***** TEXT FOR ANALYSIS *****
81.As a key element of the UK’s global influence to protect and promote our interests and values, supporting our security and prosperity, the SDSR sets out that we “will work with our allies and partners to strengthen, adapt and extend the rules-based international order and its institutions.”
82.We heard, however, that the UK’s continued authorisation of arms transfers to Saudi Arabia in the face of allegations that they breach the UK’s international obligations like the Arms Trade Treaty (ATT), raises questions as to the UK’s commitment to a rules-based international order, and damages the UK’s standing within the international community. The UK Working Group on Arms argued that the UK, by appearing to be ready to breach its international obligations, sent a message to other states that they could do the same.
83.Professor Philippe Sands QC told us about the importance of the leadership position the UK holds internationally with regards the rule of law:
If I were a legal adviser to this Government, I would be saying, “It is time to start asking yourselves the right questions as to what your responsibilities and obligations are. Why, Minister? Because the United Kingdom is a global leader on the rule of law” […] I think that what the United Kingdom does really matters, because the United Kingdom plays a leadership role on a lot of these issues. When the United Kingdom takes a lead in a certain area, many others will often follow.
84.The UK Government has been at the forefront of work to establish systems of rules to regulate arms exports, our own national system of rules in the EU and, importantly, the ATT. Work to secure this was described as “at risk of unravelling by the current policies towards Saudi Arabia and the supporting coalition”.
85.Dr Anna Stavrianakis told us that the conflict in Yemen has put the UK Government in a very difficult position regards its international obligations and its leadership in the rule of law:
The UK Government put themselves in a position of moral leadership by pressing for the arms trade treaty during the negotiating phases. Now that it has entered into force, there is a whole series of reputational politics associated with it, in being seen to lead and to uphold it in terms of implementation[…]The current situation in Yemen is quite unfortunate for the UK Government, because it has put them into a trap. They are caught in a trap that sets large swathes of domestic public opinion, and their legal obligations, against their relationship with Saudi Arabia, so they are now in quite a tricky position.
*****
TASK ITEM:
Check the three statements that follow against the text on UK arms transfers to Saudi Arabia. For each one, reply yes if it agrees with the text or no if it does not, and quote the deciding words exactly.
1. The UK Working Group on Arms argued that the UK sent other states a message that they could do the same.
2. Professor Philippe Sands QC said that few others follow when the United Kingdom takes a lead in a certain area.
3. Dr Anna Stavrianakis said that the UK Government pressed for the arms trade treaty during the negotiating phases.
***** AVAILABLE DATA *****
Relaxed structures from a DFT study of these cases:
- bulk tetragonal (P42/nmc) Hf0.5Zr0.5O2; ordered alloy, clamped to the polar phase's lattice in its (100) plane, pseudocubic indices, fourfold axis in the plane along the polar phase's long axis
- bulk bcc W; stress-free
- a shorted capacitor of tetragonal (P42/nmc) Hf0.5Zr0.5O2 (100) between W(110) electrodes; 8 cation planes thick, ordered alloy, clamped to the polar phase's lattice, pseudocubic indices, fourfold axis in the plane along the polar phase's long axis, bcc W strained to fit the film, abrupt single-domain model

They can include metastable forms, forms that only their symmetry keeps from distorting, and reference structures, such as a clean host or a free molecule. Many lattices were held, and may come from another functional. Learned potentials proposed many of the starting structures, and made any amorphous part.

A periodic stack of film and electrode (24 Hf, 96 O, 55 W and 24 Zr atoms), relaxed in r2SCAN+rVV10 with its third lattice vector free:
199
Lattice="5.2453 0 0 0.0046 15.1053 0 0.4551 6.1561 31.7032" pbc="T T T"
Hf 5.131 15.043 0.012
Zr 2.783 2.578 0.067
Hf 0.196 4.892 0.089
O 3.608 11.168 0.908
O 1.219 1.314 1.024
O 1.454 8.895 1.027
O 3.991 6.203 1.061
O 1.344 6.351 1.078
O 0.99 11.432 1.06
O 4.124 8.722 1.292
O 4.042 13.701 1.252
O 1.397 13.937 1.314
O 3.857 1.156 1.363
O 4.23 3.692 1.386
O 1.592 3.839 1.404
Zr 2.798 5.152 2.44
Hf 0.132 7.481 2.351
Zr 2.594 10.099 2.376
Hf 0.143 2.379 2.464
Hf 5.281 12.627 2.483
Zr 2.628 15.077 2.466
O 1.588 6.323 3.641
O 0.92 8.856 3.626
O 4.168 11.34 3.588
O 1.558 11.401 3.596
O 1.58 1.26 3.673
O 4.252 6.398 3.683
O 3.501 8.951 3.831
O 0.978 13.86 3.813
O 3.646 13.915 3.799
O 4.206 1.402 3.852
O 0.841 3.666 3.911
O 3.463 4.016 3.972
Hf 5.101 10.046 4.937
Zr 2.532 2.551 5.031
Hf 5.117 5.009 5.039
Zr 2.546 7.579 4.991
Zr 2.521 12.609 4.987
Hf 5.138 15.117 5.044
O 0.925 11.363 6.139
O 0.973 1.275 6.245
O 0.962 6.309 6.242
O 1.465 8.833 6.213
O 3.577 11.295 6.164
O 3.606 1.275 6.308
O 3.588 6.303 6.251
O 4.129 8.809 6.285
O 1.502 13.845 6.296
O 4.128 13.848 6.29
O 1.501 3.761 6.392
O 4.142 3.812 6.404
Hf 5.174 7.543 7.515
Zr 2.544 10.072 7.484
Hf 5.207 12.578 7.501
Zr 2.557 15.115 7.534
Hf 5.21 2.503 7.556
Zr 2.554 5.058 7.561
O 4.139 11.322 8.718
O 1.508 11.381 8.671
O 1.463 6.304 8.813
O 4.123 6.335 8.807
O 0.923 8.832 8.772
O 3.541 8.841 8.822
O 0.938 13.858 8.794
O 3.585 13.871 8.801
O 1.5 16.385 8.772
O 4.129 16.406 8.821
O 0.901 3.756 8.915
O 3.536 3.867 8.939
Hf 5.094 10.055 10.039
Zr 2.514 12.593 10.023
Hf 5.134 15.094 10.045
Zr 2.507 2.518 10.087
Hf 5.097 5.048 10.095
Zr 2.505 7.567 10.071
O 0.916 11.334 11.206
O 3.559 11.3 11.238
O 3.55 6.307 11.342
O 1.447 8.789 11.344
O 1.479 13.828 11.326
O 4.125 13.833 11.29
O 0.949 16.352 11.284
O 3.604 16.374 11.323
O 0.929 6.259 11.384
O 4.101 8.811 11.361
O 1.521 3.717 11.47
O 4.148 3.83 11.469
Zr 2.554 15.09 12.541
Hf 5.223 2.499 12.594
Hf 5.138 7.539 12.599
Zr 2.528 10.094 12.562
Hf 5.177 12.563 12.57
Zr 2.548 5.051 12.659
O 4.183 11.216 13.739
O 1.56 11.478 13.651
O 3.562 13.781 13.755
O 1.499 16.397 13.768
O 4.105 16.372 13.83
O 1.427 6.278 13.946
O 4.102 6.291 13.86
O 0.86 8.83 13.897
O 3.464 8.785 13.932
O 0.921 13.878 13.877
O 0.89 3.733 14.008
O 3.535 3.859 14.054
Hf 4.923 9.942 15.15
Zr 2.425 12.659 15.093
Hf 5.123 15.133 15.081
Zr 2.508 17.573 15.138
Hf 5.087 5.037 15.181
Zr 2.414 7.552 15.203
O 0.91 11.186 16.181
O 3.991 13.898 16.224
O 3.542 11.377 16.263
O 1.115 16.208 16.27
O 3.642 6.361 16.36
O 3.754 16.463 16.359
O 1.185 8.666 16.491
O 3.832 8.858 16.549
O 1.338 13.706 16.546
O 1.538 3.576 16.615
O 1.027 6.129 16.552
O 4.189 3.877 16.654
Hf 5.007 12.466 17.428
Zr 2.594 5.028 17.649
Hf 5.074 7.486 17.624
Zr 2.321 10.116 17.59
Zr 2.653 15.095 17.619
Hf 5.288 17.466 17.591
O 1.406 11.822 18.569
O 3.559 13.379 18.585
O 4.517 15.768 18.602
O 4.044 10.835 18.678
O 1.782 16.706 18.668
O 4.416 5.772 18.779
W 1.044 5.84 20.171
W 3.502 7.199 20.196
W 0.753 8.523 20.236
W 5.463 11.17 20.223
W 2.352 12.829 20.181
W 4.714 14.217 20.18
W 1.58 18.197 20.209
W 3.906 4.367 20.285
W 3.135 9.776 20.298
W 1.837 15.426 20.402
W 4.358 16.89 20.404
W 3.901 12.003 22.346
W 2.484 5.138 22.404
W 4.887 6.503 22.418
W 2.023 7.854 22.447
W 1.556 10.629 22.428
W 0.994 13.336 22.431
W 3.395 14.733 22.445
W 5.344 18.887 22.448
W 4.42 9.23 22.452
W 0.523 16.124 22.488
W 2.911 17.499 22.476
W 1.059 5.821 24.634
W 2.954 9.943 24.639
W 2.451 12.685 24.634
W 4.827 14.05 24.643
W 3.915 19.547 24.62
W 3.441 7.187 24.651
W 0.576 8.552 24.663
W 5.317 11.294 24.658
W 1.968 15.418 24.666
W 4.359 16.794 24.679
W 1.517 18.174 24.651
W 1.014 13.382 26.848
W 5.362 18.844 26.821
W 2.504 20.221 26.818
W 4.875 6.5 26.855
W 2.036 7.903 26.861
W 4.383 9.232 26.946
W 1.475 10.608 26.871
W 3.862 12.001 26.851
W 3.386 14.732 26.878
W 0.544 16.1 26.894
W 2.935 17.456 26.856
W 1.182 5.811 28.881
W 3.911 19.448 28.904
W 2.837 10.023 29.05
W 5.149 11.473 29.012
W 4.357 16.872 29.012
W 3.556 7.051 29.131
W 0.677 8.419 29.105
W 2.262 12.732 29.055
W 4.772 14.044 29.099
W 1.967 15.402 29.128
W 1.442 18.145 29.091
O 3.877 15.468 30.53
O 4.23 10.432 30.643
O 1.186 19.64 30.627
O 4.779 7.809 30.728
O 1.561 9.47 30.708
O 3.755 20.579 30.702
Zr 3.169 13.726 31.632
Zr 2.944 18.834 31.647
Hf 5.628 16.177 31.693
*****
YOUR SOLUTION:
1. Yes: "sent a message to other states that they could do the same"
2. No: "When the United Kingdom takes a lead in a certain area, many others will often follow."
3. Yes: "by pressing for the arms trade treaty during the negotiating phases"